Four Easy Steps To Lower Prices At The Gas Pump
Americans have walked the moon. Americans have scoured the earth bringing our worst enemies to justice. So why is it when we consider our energy crisis, “Drill baby, drill!” is some Americans’ only solution?
How did we get so pessimistic about our own country?
The nation is not an addict. It doesn’t need a quick fix to get oil, fast, anyway it can. What America needs is something closer to strength training. It’s bloated with petroleum — the junk-food of our economy.
America’s appetite for gasoline has grown despite rising gas prices. Our demand rose 6.1 percent from March 2010 to this past March, while gas prices jumped 22 percent, according to the American Petroleum Institute.
It’s time to get off the couch and get in shape as the economic powerhouse we can be in the world.

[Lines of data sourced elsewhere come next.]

CrHfNbO6 (P42nm) was studied in r2SCAN+U, where its VB1–VB2 splitting in the spin channel of the VBM equals 0.00 eV.

NiMn₅O₄(BO₃)₂ (Pmc2₁) was studied in r2SCAN+U, where its VB1–VB2 splitting in the spin channel of the VBM equals 0.23 eV.

Within r2SCAN+U, V₂SiO₅ (Fddd) is found to have a VB1–VB2 splitting in the spin channel of the VBM of 0.35 eV.

BaCu₂F₈ (P1̄) was studied in DFT-r2SCAN, where its VB1–VB2 splitting in the spin channel of the VBM equals 0.02 eV and its energy separation between the spin-up and spin-down valence-band maxima equals 0.08 eV.

Within r2SCAN+U+rVV10, Fe₂RhBr₈ (Cm) is found to have a VB1–VB2 splitting in the spin channel of the VBM of 0.00 eV.

Within DFT-r2SCAN, Rb₃Ag₂F₉ (P3̄m1) is found to have a VB1–VB2 splitting in the spin channel of the VBM of 0.00 eV.

Ba₂GdUO₆ (C2/m) was studied in r2SCAN+U, where its VB1–VB2 splitting in the spin channel of the VBM equals 1.15 eV and its energy separation between the spin-up and spin-down valence-band maxima equals 1.33 eV.

NiSb(PO4)2 (P21/m) was studied in r2SCAN+U, where its VB1–VB2 splitting in the spin channel of the VBM equals 0.19 eV.

RbPaV2O7 (P4/mmm) was studied in DFT-r2SCAN, where its VB1–VB2 splitting in the spin channel of the VBM equals 0.11 eV.

GaCrSe₃ (Pnma) was studied in DFT-r2SCAN, where its VB1–VB2 splitting in the spin channel of the VBM equals 0.00 eV.

Within r2SCAN+U, KSrTiF₆ (Imma) is found to have a VB1–VB2 splitting in the spin channel of the VBM of 0.00 eV.

InVMo2O8 (P-3m1) was studied in r2SCAN+U, where its VB1–VB2 splitting in the spin channel of the VBM equals 0.02 eV.

Within r2SCAN+U, CoF2 (Pnma) is found to have a VB1–VB2 splitting in the spin channel of the VBM of 0.00 eV.

Within r2SCAN+rVV10, CmH₂I (R3̄m) is found to have a VB1–VB2 splitting in the spin channel of the VBM of 0.73 eV.

Within r2SCAN+U+rVV10, manganese bromide (MnBr₂) (P3̄m1) is found to have a VB1–VB2 splitting in the spin channel of the VBM of 0.00 eV.

Ba₂BiIrO₆ (P1̄) was studied in DFT-r2SCAN, where its VB1–VB2 splitting in the spin channel of the VBM equals 0.32 eV.

Within DFT-r2SCAN, Ag3ZnF8 (Cm) is found to have a VB1–VB2 splitting in the spin channel of the VBM of 0.10 eV.

Cs₂NpB₂O₇ (C2/c) was studied in DFT-r2SCAN, where its VB1–VB2 splitting in the spin channel of the VBM equals 0.00 eV and its energy separation between the spin-up and spin-down valence-band maxima equals 0.66 eV.

Na₂PuSbS₄ (P2/m) was studied in DFT-r2SCAN, where its VB1–VB2 splitting in the spin channel of the VBM equals 0.00 eV.

tetragonal potassium manganese fluoride (I4/mcm) was studied in r2SCAN+U, where its VB1–VB2 splitting in the spin channel of the VBM equals 0.00 eV.

Ca₂CuCoN₂ (Pmmm) was studied in DFT-r2SCAN, where its VB1–VB2 splitting in the spin channel of the VBM equals 0.03 eV.

Within r2SCAN+U, ZnVO₃ (Pnma) is found to have a VB1–VB2 splitting in the spin channel of the VBM of 0.00 eV.

Within r2SCAN+U, Sr₂FeO₃ (Immm) is found to have a VB1–VB2 splitting in the spin channel of the VBM of 0.67 eV.

CuZrS₃ (P2₁/m) was studied in DFT-r2SCAN, where its VB1–VB2 splitting in the spin channel of the VBM equals 0.01 eV.

Mn2Pd3O8 (C2/m) was studied in r2SCAN+U, where its VB1–VB2 splitting in the spin channel of the VBM equals 0.06 eV.

Within r2SCAN+U, MnO(SO₄) (P1̄) is found to have a VB1–VB2 splitting in the spin channel of the VBM of 0.04 eV.

Mg2TaMoO6 (R3) was studied in r2SCAN+U, where its VB1–VB2 splitting in the spin channel of the VBM equals 0.00 eV.

Within r2SCAN+U, FeAl2TeO8 (Cmmm) is found to have a VB1–VB2 splitting in the spin channel of the VBM of 0.42 eV.

Within r2SCAN+rVV10, Gd₂GeAt₂ (P3̄m1) is found to have a VB1–VB2 splitting in the spin channel of the VBM of 0.00 eV.

Within r2SCAN+rVV10, Rb2OsI2Br4 (Fmmm) is found to have a VB1–VB2 splitting in the spin channel of the VBM of 0.40 eV.

Within DFT-r2SCAN, SrSnIrO₆ (P3̄1c) is found to have a VB1–VB2 splitting in the spin channel of the VBM of 0.00 eV.

Cs₃K₂P₄ (C2/m) was studied in r2SCAN+rVV10, where its VB1–VB2 splitting in the spin channel of the VBM equals 0.40 eV.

Crystal	Symmetry	System	Theory	Remark	Result
Ba3Hg10In	Immm	r2SCAN structure, axes a < b < c	LAK + Boltzmann transport with a constant mean free path	the same calculation in r2SCAN missed its lab check	apparent carrier concentration from the magnitude of the mean Hall coefficient at 295 K 2.85 ×10²² cm⁻³; Hall mobility at 295 K divided by the mean free path in nm 0.756 cm²/(V s)
SrAu2Sn2	P4/nmm	r2SCAN structure	r²SCAN with spin–orbit coupling + Boltzmann transport with a constant mean free path	the same calculation in r2SCAN missed its lab check	apparent carrier concentration from the magnitude of the mean Hall coefficient at 295 K 2.57 ×10²² cm⁻³; Hall mobility at 295 K divided by the mean free path in nm 1.47 cm²/(V s)
iridium copper boride (IrCuB)	Fdd2	r2SCAN structure, axes c < a < b	r²SCAN with spin–orbit coupling + Boltzmann transport with a constant mean free path	the same calculation in r2SCAN missed its lab check	apparent carrier concentration from the magnitude of the mean Hall coefficient at 295 K 3.58 ×10²² cm⁻³; Hall mobility at 295 K divided by the mean free path in nm 0.475 cm²/(V s)
lanthanum iridium arsenide (LaIrAs)	I41md	r2SCAN structure	r²SCAN + Boltzmann transport with a constant mean free path	this method missed its lab check	apparent carrier concentration from the magnitude of the mean Hall coefficient at 295 K 2.41 ×10²² cm⁻³; Hall mobility at 295 K divided by the mean free path in nm 1.19 cm²/(V s)
Ti2Cd intermetallic	I4/mmm	r2SCAN structure	PBEsol + Boltzmann transport with a constant mean free path	the same calculation in r2SCAN missed its lab check	apparent carrier concentration from the magnitude of the mean Hall coefficient at 295 K 2.29 ×10²² cm⁻³; Hall mobility at 295 K divided by the mean free path in nm 1.52 cm²/(V s)
MgZn2-type CsNa2	-	r2SCAN structure	r²SCAN + Boltzmann transport with a constant mean free path	this method missed its lab check	apparent carrier concentration from the magnitude of the mean Hall coefficient at 295 K 0.976 ×10²² cm⁻³; Hall mobility at 295 K divided by the mean free path in nm 1.77 cm²/(V s)
hafnium iodide (HfI3)	P63/mcm	r2SCAN structure	r²SCAN + Boltzmann transport with a constant mean free path	this method missed its lab check; without dispersion, so weakly bound layers or chains may lie too far apart; so anisotropic that a polycrystal's value can lie far from the mean	apparent carrier concentration from the magnitude of the mean Hall coefficient at 295 K 0.0635 ×10²² cm⁻³
Ta4AlC3	P63/mmc	r2SCAN structure	LAK + Boltzmann transport with a constant mean free path	the same calculation in r2SCAN missed its lab check	apparent carrier concentration from the magnitude of the mean Hall coefficient at 295 K 1.18 ×10²² cm⁻³; Hall mobility at 295 K divided by the mean free path in nm 3.25 cm²/(V s)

Simulation summary

Formula  Symmetry  Functional  Resistivity of a square wire of width 8 nm at room temperature [μΩ·cm]
NaRu4O8  I4/m  PBEsol  103.1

Computed values

AlBN$_2$ (space group Pmm2, no. 25)
functional: HSE06
calculated smallest direct gap: 4.273 eV

V2ReAl (space group P42/mmc)
functional: LDA
volume: 13.3 Å³/atom

Pt$_2$Se$_3$TaTe$_3$ (space group Cm, no. 8), at 4 GPa
functional: HSE06
calculated band gap: 0.00 eV

HfIn$_2$Se$_3$ (space group P2$_1$/m, no. 11)
functional: rev-vdW-DF2
volume: 27.3 Å³/atom

NbRh$_6$Ta (space group P4/mmm, no. 123), -4.5% biaxial strain in the (001) plane
functional: MS1
reflectance at 589 nm: 61.16 %
extinction coefficient at 589 nm: 3.862
refractive index at 193 nm: 0.900
extinction coefficient at 193 nm: 2.641

Mg5Ni3O8 (space group R-3m), spins parallel
functional: r²SCAN
magnetic moment: 0.38 μB/atom

Co$_2$NiPt (space group Pmmm, no. 47)
functional: SOGGA
calculated band gap: 0.00 eV

GaRu$_2$W (space group P4/mmm, no. 123)
functional: GGA-PBEsol
formation energy: -0.20 eV/atom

Here’s where we should start:
1. Stop wildly fluctuating oil prices.
How can a barrel of oil cost $145.31 one day in 2008 and six months later cost $30.28? The answer is “oil speculation,” where traders on Wall Street bet on the future price of oil to make a quick buck. There are no limits on speculation, and the result has been gas prices increasing 133 percent since December 2008.
The commodities market needs discipline. The Dodd-Frank Wall Street Reform and Consumer Protection Act can provide it. The law takes speculation out of the shadows by requiring the transactions to be completed in clearing houses and exchanges. That means speculators will trade in full view of Wall Street regulators, limiting their ability to cause wild fluctuations in the oil market and trigger high gas prices. And trading would be transparent for the American consumer — you and me.

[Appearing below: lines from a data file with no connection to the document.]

We ran r²SCAN+rVV10 on monoclinic PdSr5P (space group P21/m) and found that its mean Bader atomic volume of strontium is 35.2 Å3, its mean Bader atomic volume of palladium is 55.8 Å3 and its mean Bader atomic volume of phosphorus is 46.5 Å3.
When orthorhombic BiPS4 (space group Ibca) is calculated with r²SCAN+rVV10, the mean Bader atomic volume of bismuth is 21.9 Å3, the mean Bader atomic volume of phosphorus is 10.3 Å3 and the mean Bader atomic volume of sulfur is 27.7 Å3.
When rhombohedral PuCd2NaO6 (space group R3) is calculated with r²SCAN+U, the mean Bader atomic volume of sodium is 7.9 Å3, the mean Bader atomic volume of cadmium is 15.3 Å3, the mean Bader atomic volume of plutonium is 12.9 Å3 and the mean Bader atomic volume of oxygen is 14.4 Å3.
We ran r2SCAN on tetragonal Ga2AuPtLa (space group P4/nmm) and found that its mean Bader atomic volume of lanthanum is 21.8 Å3, its mean Bader atomic volume of platinum is 23.2 Å3, its mean Bader atomic volume of gold is 26.1 Å3 and its mean Bader atomic volume of gallium is 14.9 Å3.
We ran r²SCAN+U on monoclinic CoP4O12 (space group C2/c) and found that its mean Bader atomic volume of cobalt is 7.4 Å3, its mean Bader atomic volume of phosphorus is 2.9 Å3 and its mean Bader atomic volume of oxygen is 15.7 Å3.
We ran r²SCAN+rVV10 on trigonal ordered W0.75Mo0.25SeS (space group P3m1) and found that its mean Bader atomic volume of tungsten is 13.3 Å3, its mean Bader atomic volume of molybdenum is 13.4 Å3, its mean Bader atomic volume of selenium is 23.2 Å3 and its mean Bader atomic volume of sulfur is 21.5 Å3.
When Hg3ZrSe2Cl6 (space group P-3m1) is calculated with r²SCAN+rVV10, the mean Bader atomic volume of mercury is 24.0 Å3, the mean Bader atomic volume of zirconium is 11.7 Å3, the mean Bader atomic volume of selenium is 30.9 Å3 and the mean Bader atomic volume of chlorine is 31.9 Å3.
We ran r2SCAN on tetragonal Zn2Zr5Sb (space group I4/mcm) and found that its mean Bader atomic volume of zirconium is 18.6 Å3, its mean Bader atomic volume of zinc is 21.8 Å3 and its mean Bader atomic volume of antimony is 31.5 Å3.
When monoclinic Mo10Rb3O30 (space group C2/m) is calculated with r²SCAN+U, the mean Bader atomic volume of rubidium is 26.5 Å3, the mean Bader atomic volume of molybdenum is 9.3 Å3 and the mean Bader atomic volume of oxygen is 15.0 Å3.
We ran r2SCAN on orthorhombic Zr2CrLaN4 (space group Cmcm) and found that its mean Bader atomic volume of lanthanum is 18.5 Å3, its mean Bader atomic volume of chromium is 9.1 Å3, its mean Bader atomic volume of zirconium is 11.7 Å3 and its mean Bader atomic volume of nitrogen is 13.4 Å3.
We ran r²SCAN+rVV10 on monoclinic MgBa2Br6 (space group P21/c) and found that its mean Bader atomic volume of barium is 26.9 Å3, its mean Bader atomic volume of magnesium is 5.9 Å3 and its mean Bader atomic volume of bromine is 38.0 Å3.
When tetragonal Cu2Tl2KF7 (space group I4/mmm) is calculated with r²SCAN+U, the mean Bader atomic volume of potassium is 17.4 Å3, the mean Bader atomic volume of thallium is 28.4 Å3, the mean Bader atomic volume of copper is 8.5 Å3 and the mean Bader atomic volume of fluorine is 13.2 Å3.
We ran r2SCAN on tetragonal Sn2GaY (space group I4/mmm) and found that its mean Bader atomic volume of yttrium is 16.7 Å3, its mean Bader atomic volume of gallium is 22.6 Å3 and its mean Bader atomic volume of tin is 27.6 Å3.
When monoclinic TlK2RbF6 (space group P21/c) is calculated with r2SCAN, the mean Bader atomic volume of rubidium is 26.3 Å3, the mean Bader atomic volume of potassium is 20.4 Å3, the mean Bader atomic volume of thallium is 15.2 Å3 and the mean Bader atomic volume of fluorine is 17.9 Å3.
When hexagonal RhZrY (space group P-62m) is calculated with r2SCAN, the mean Bader atomic volume of yttrium is 16.7 Å3, the mean Bader atomic volume of zirconium is 18.1 Å3 and the mean Bader atomic volume of rhodium is 31.9 Å3.
We ran r²SCAN+rVV10 on C4H7O3N (space group Pc) and found that its mean Bader atomic volume of carbon is 6.9 Å3, its mean Bader atomic volume of hydrogen is 4.8 Å3, its mean Bader atomic volume of oxygen is 17.3 Å3 and its mean Bader atomic volume of nitrogen is 17.4 Å3.
We ran r²SCAN+rVV10 on triclinic TiK2Te2Se (space group P-1) and found that its mean Bader atomic volume of potassium is 23.1 Å3, its mean Bader atomic volume of titanium is 12.0 Å3, its mean Bader atomic volume of tellurium is 57.1 Å3 and its mean Bader atomic volume of selenium is 42.4 Å3.
When monoclinic ordered Rb1.5Li0.5PuSe3 (space group C2/m) is calculated with r²SCAN+rVV10, the mean Bader atomic volume of rubidium is 28.5 Å3, the mean Bader atomic volume of lithium is 4.4 Å3, the mean Bader atomic volume of plutonium is 20.4 Å3 and the mean Bader atomic volume of selenium is 38.8 Å3.
We ran r2SCAN on hexagonal TiYC2 (space group P63/mmc) and found that its mean Bader atomic volume of yttrium is 14.1 Å3, its mean Bader atomic volume of titanium is 9.4 Å3 and its mean Bader atomic volume of carbon is 14.0 Å3.
We ran r2SCAN on tetragonal Sn4AgMg3Sr2 (space group P-4m2) and found that its mean Bader atomic volume of strontium is 22.2 Å3, its mean Bader atomic volume of magnesium is 8.3 Å3, its mean Bader atomic volume of silver is 26.8 Å3 and its mean Bader atomic volume of tin is 44.3 Å3.
When tetragonal AgCu3La2Ge4 (space group P-4m2) is calculated with r2SCAN, the mean Bader atomic volume of lanthanum is 21.8 Å3, the mean Bader atomic volume of copper is 15.1 Å3, the mean Bader atomic volume of silver is 19.4 Å3 and the mean Bader atomic volume of germanium is 20.0 Å3.
When orthorhombic Zn3Y2Si (space group Pmc21) is calculated with r2SCAN, the mean Bader atomic volume of yttrium is 16.1 Å3, the mean Bader atomic volume of zinc is 19.8 Å3 and the mean Bader atomic volume of silicon is 25.5 Å3.
When orthorhombic InFeBa2O5 (space group Imma) is calculated with r²SCAN+U, the mean Bader atomic volume of barium is 23.6 Å3, the mean Bader atomic volume of iron is 10.3 Å3, the mean Bader atomic volume of indium is 11.5 Å3 and the mean Bader atomic volume of oxygen is 14.8 Å3.
When orthorhombic Ga7Fe5Y (space group Imm2) is calculated with r2SCAN, the mean Bader atomic volume of yttrium is 14.8 Å3, the mean Bader atomic volume of iron is 13.0 Å3 and the mean Bader atomic volume of gallium is 15.7 Å3.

First-principles data

At the r2SCAN+rVV10 level, Ba3Sn2As4 (C2/c, monoclinic) shows an electrons per atom (filled shells, Ba 5p) of 6.0, a band centre from the valence band top (filled shells, Ba 5p) of -13.17 eV, an electrons per atom (filled shells, Sn 5s) of 1.3, a band centre from the valence band top (filled shells, Sn 5s) of -7.60 eV, an electrons per atom (filled shells, Sn 5p) of 2.4 and an electrons per atom (filled shells, As 4s) of 1.7. At the r2SCAN+U level, RbFeF4 (P4/mbm, tetragonal) shows a net magnetic moment of 0.00 μB per atom.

The law’s regulations are currently being written through the Commodities Futures Trading Commission rule-making process.
Now the CFTC needs more federal support to curtail speculation. It’s one of the regulatory agencies targeted to have its workforce slashed by two-thirds in the Republicans’ 2012 budget. That’s just one reason why I voted against the budget as a member of the House Budget Committee. I’m not advocating for overregulation.

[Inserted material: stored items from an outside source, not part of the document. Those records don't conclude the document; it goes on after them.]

First-principles data

molybdenum (#229), step edge parallel to [01-1] (vicinal tilt toward (111)) between (211) terraces, 1 ML high, unreconstructed / r2SCAN+rVV10 on rescaled PBEsol geometries (remark: this method missed its lab check; not converged with the slab's thickness or the k-mesh; depends on the convention for the terraces' area, here their perpendicular projection; not resolved from 1) / step energy per unit length normalized to that of the step along [-111] 1.03
wolfram (#229), [001]-oriented step edge on the (110) face, 1 ML high, unreconstructed / r2SCAN+rVV10 on rescaled PBEsol geometries (remark: this method missed its lab check) / step energy per unit length normalized to that of the step along [1-11] 1.46 / isolated-step energy per unit length (extrapolated from terrace widths of 4.5 to 13.4 Å) 324.9 meV/Å
elemental rhodium (#225), close-packed ledge of type A, with a fourfold microfacet, on (111)-oriented surfaces, 1 ML high, unreconstructed / DFT (PBEsol) (remark: the same calculation in r2SCAN+rVV10 missed its lab check) / step energy ratio β/β_B (per unit length, B = close-packed step with a triangular microfacet) 1.09 / isolated-step energy per unit length (extrapolated from terrace widths of 6.2 to 13.1 Å) 209.3 meV/Å
copper (#225), [11-2]-oriented open step edge on the (111) face, 1 ML high, unreconstructed / r2SCAN+rVV10 on rescaled PBEsol geometries (remark: this method missed its lab check) / step energy ratio β/β_B (per unit length, B = close-packed step with a triangular microfacet) 1.17 / isolated-step energy per unit length (extrapolated from terrace widths of 5.0 to 12.6 Å) 143.6 meV/Å
scandium trialuminide, [11-2]-oriented open step edge on the (111) face, L12 structure, unreconstructed, one layer high / r2SCAN+rVV10 on rescaled PBEsol geometries (remark: this method missed its lab check) / ratio of step energies (this one's per length to that of the A step (close-packed, with a square microfacet)) 1.58
aluminium (#225), [010]-oriented step edge on the (100) face, 1 ML high, unreconstructed / r2SCAN+rVV10 on rescaled PBEsol geometries (remark: this method missed its lab check; not converged with the slab's thickness or the k-mesh) / step energy per unit length normalized to that of the step along [011] 1.29 / isolated-step energy per unit length (extrapolated from terrace widths of 6.0 to 14.1 Å) 69.2 meV/Å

Reasonable oversight provides a check and balance.
2. Tap America’s Oil Reserves.
Saudi Arabia — the world’s largest oil producer — used to release more oil into the market whenever prices spiked. That stopped in 2007. Since then, emerging economies in China, India and Brazil have heightened the world’s demand for oil.
New Jersey families need immediate relief from rising gas prices. To provide that, we can tap a portion of our Strategic Petroleum Reserve. This is a very temporary step that — along with tighter restrictions on oil speculation — will help stabilize gas prices.
3. Crack Down On Gas Price Gouging.
It’s unfortunate that when demand for gas is so high, some retailers artificially inflate their prices. U.S. Attorney General Eric Holder has targeted price gouging through Justice Department’s Oil and Gas Price Fraud Working Group. We must get serious about prosecuting this criminal act, and I have supported legislation to strengthen agencies that monitor the price we consumers pay at the pump.
4. Evolve To A Clean Energy Economy.
With gas prices stabilized, we can begin evolving from a petroleum-based economy. That’s why I support legislation that encourages private investment in manufacturing and purchasing natural gas vehicles and trucks.
In the last Congress, I sponsored legislation to promote investment in off-shore wind power and advanced plastic recycling plants to help create synthetic fuels. I am working toward bringing those bills to the floor again very soon.
Through clean-energy industries like these, our home energy needs can be met and electric and hydrogen cars can be powered.
Most important, we will create jobs for people right here in America, instead of buying billions of dollars of oil from other countries.
Independence, innovation and determination are core American characteristics that enabled us to meet the toughest challenges before our nation. They can give us the strength to conquer our energy crisis — if we can put down the junk food and get off the couch.